The interestingly funny thing is, none of these can be seen or even discerned from inside the church – save of course for that very usual but lovely dome!
Oh that dome! I learned from many of my travels that in Catholic Churches it is usually installed on churches shaped the cruciform way. The thing is supposed to give illumination to the altar or the front area of the church interiors, using ambient light or the sun’s rays. See, am learning!
There are 6 male saints standing tall up at pedestals on either side of each of the three principal entrances (main, and the two ends of the transepts). Do you know who those are? Sorry, I dont. But it must be interesting to know who they are and why, right?! Soon I will. Just you wait!

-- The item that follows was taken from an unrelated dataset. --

HfTa₃Cr₈ in P4̄m2 by HSE → average DOS within approximately ±0.4 eV of the Fermi level 0.485 states/eV per atom, Voigt–Reuss–Hill shear modulus 82.70 GPa, aggregate Young's modulus Y (VRH) 224.3 GPa, C11 382.7 GPa, C12 172.7 GPa, C13 223.2 GPa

Now below Mama Mary but still above the main entrance is like a big wide terrace that is actually the roof or top of the entrance foyer. That area is just behind the choir loft, if your point of view is inside the church. Spacious area and I must say very well maintained as it even has a fairly new ’wall’ topped with lamp posts, planters or flower boxes. I wonder though, who uses this space of the cathedral. Yeah, many churches do also have something like this, but I have the same question, who uses them and what for? Come to think of it, that might just be a fine place for wedding receptions, though I am almost sure, not a few priests or religious groups will call it desecration hehe. A basta, maganda yung lugar na yun!
Lets go inside, shall we?
Its not big! I mean looking at this church from the outside you'd think it is quite a big and spacious one, right? But when you enter, its just two columns of pews and it really looks narrow from main entrance all the way to the altar which, at least, does look wider. It probably is because of the very thick walls? Yeah, all olden churches were built that way by the Spanish friars to ensure they withstood strong winds and even earthquakes. And this one cathedral is proof of that - been standing like so for more than a century I hear, save for a few refurbishments time and again.

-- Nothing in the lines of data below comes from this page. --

First-principles data

Ca<sub>6</sub>S<sub>5</sub>Se in C2/m, uniaxial [100] strain of -3% by DFT-r2SCAN => volume 23.2 Å³/atom
Au2CdZn in P4/mmm by DFT-HSE06 => density of states within about 0.2 eV of the Fermi level 0.218 states/eV per atom
Au<sub>2</sub>AgSn<sub>2</sub> in P3m1 by PET-OMat-S (machine-learned potential) => volume 23.2 Å³/atom
WVS3Se in P3m1 by rVV10 => calculated band gap 0.00 eV
KNaCs<sub>2</sub>Se<sub>2</sub> in P4mm by TASK => hole mass (harmonic mean over directions) 2.371 m_e, median energy of the optical transitions 7.670 eV
1T-TaTe<sub>2</sub> in P-3m1 by r2SCAN+D3(BJ) (remark: without LO-TO splitting) => highest zone-center phonon 220 cm-1
Nb<sub>2</sub>Ni in I4/mcm, +2.4% biaxial strain in (100), no Poisson relaxation by DFT-HSE06 (remark: without LO-TO splitting) => highest zone-center phonon 301 cm-1
Ca<sub>2</sub>MoCuN<sub>2</sub> in Pmmm by DFT-HSE06 => magnetic moment 0.49 μB/atom
In4P3As in P3m1 by DFT-HSE06 => lattice constant a 4.202 Å, lattice constant c 13.79 Å, density 4.938 g/cm³, mean distance to the nearest neighbour 2.569 Å
SrHfO<sub>3</sub> in Cmcm, +2% biaxial strain in (001), no Poisson relaxation by GLLB-SC => calculated smallest direct gap 7.041 eV [lab value: SrHfO3 (Pnma): band gap = 6.1 eV (film, spectroscopic ellipsometry)]
InGeS<sub>3</sub> in C2/m by r2SCAN+D3(BJ) (remark: without LO-TO splitting) => highest zone-center phonon 426 cm-1
Na<sub>2</sub>SrS<sub>2</sub> in P-3m1 by WC => hole mass (harmonic mean over directions) 1.550 m_e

Anyway, in this church, the center aisle ’checkerboard’ has been slanted so they look like diamonds instead of squares, AND all the more dizzying due to so many intersecting lines. Not serene to my eyes at all!
Anyway again, physical appearances becomes secondary, as this is a house of worship. I learned a bit more by txtng friends who know more about this church, while I roamed around. One of those is that this is the seat of the most important diocese in the 3rd largest island of the country.